I need some help on simple regexp.

Just say I have a string for example:

$str = "start start start match1 finish finish finish";

I would like to extract the smallest string that is bounded by "start" and "finish"... ie. in this case I would like to extract the string "match1".

My first guess was to use:

$pat = "start (.*?) finish";

however this matches the string "start start match1".

I know I can use the pattern:

$pat = ".*start (.*?) finish";

and get what I want, however there's a performance issue by using the greedy matcher .* at the start of the pattern. (This is not important but i'm actually tackling a problem cause by the java package Jakarta ORO... big performace issues by using combinations of greedy and non-greedy matches on large strings.)

Is there another single regular expression that will extract "match1" from the above $str when you only know it's bounded by "start" and "finish".

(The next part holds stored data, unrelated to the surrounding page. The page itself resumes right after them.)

We ran DFT (PBE) on Si$_{3}$N$_{4}$ (space group Fd$\bar{3}$m) (lattice parameters set to Ge$_{3}$N$_{4}$ values) (remark: without LO-TO splitting) and found that its maximum zone-center phonon frequency (no LO-TO splitting) is 706 cm-1. As measured, unstrained Si3N4 (P63/m) has a highest zone-centre phonon of 1047 cm⁻¹ (Raman).
We ran DFT (PBE) on CoNiTe2 (space group P-3m1) (-2% uniaxial strain along [0001]) (remark: without LO-TO splitting) and found that its maximum zone-center phonon frequency (no LO-TO splitting) is 228 cm-1.
We ran PBE+D3(BJ) on ZnHgI$_{4}$ (space group P$\bar{4}$m2) (remark: without LO-TO splitting) and found that its maximum zone-center phonon frequency (no LO-TO splitting) is 195 cm-1.
We ran r2SCAN meta-GGA on NbVN$_{2}$ (space group Pmm2) (+1.6% biaxial (001) strain at constant perpendicular cell length) (remark: without LO-TO splitting) and found that its maximum zone-center phonon frequency (no LO-TO splitting) is 609 cm-1.
When In$_{3}$Al$_{2}$P$_{2}$As$_{3}$ (space group R3m) is calculated with GFN1-xTB (tight binding) (remark: without LO-TO splitting), the maximum zone-center phonon frequency (no LO-TO splitting) is 394 cm-1.
When Co2Si (space group Fm-3m) is calculated with DFT (PBE) (remark: without LO-TO splitting), the maximum zone-center phonon frequency (no LO-TO splitting) is 414 cm-1.
We ran DFT-LDA on Zr2InN2 (space group I4/mmm) (at 2 GPa) (remark: without LO-TO splitting) and found that its maximum zone-center phonon frequency (no LO-TO splitting) is 601 cm-1.
We ran SevenNet-l3i5 (machine-learned potential) on Fe$_{2}$PBr (space group R3m) (remark: without LO-TO splitting) and found that its maximum zone-center phonon frequency (no LO-TO splitting) is 465 cm-1.
We ran DFT (PBE) on WMoN$_{2}$ (space group Pmm2) (biaxial ε$_{∥}$ = +3%, (001) plane) (remark: without LO-TO splitting) and found that its maximum zone-center phonon frequency (no LO-TO splitting) is 558 cm-1.
When FeCo$_{2}$Sn$_{3}$ (space group Cmmm) is calculated with MACE-MPA-0 (machine-learned potential) (remark: without LO-TO splitting), the maximum zone-center phonon frequency (no LO-TO splitting) is 233 cm-1.
When Sr$_{2}$CaMoO$_{6}$ (space group Fm$\bar{3}$m) (under an applied pressure of 4.5 GPa) is calculated with DFT (PBE) (remark: without LO-TO splitting), the maximum zone-center phonon frequency (no LO-TO splitting) is 850 cm-1.
We ran DFT-LDA on InLiO (space group P4/mmm) (at 5 GPa) (remark: without LO-TO splitting) and found that its maximum zone-center phonon frequency (no LO-TO splitting) is 396 cm-1.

Any help would be greatly appreciated.

nosanity

9:04 pm on Mar 12, 2003 (gmt 0)

10+ Year Member



I would actually use something like this...


<?

$str = "start start start test finish finish finish";

preg_match("/[\w\s]*start[\s]?(.*?)[\s]?finish/i", $str, $matches);

print_r($matches);

?>

noSanity

andreasfriedrich

9:26 pm on Mar 12, 2003 (gmt 0)

WebmasterWorld Senior Member 10+ Year Member



If your match consists entirely out of word characters then /start (\w*?) finish/ will work. Alternatively you might want to try a positive or negative character class specifying the allowed characters for your match. The more specific you are the less need is there for a combination of greedy and non greedy matches.

If you cannot be more specific about the boundary and your matches it will be hard to come up with a better solution. For some more ideas of what is possible you might want to consult Jeffrey Friedl´s Mastering Regular Expressions.

HTH Andreas

g00dlife

11:34 pm on Mar 12, 2003 (gmt 0)

10+ Year Member



Thanks for your help. I'll be a little bit more specific, as requested.

The actual string i'm performing a pattern match on looks something like this:


$str = "<a href=\"http://www.website.com/page1.html\">Link Info 1</a><!-- blah blah blah -->
<a href=\"http://www.website.com/page2.html\">Page 2 Info</a><br>";

(... very simplified... the pages I am parsing average 100K... and there's a lot of pages with lots of links.)

My goal is to extract the link where the data within the anchor tags matches 'Page 2 Info'... all I know is the info within the anchor tags.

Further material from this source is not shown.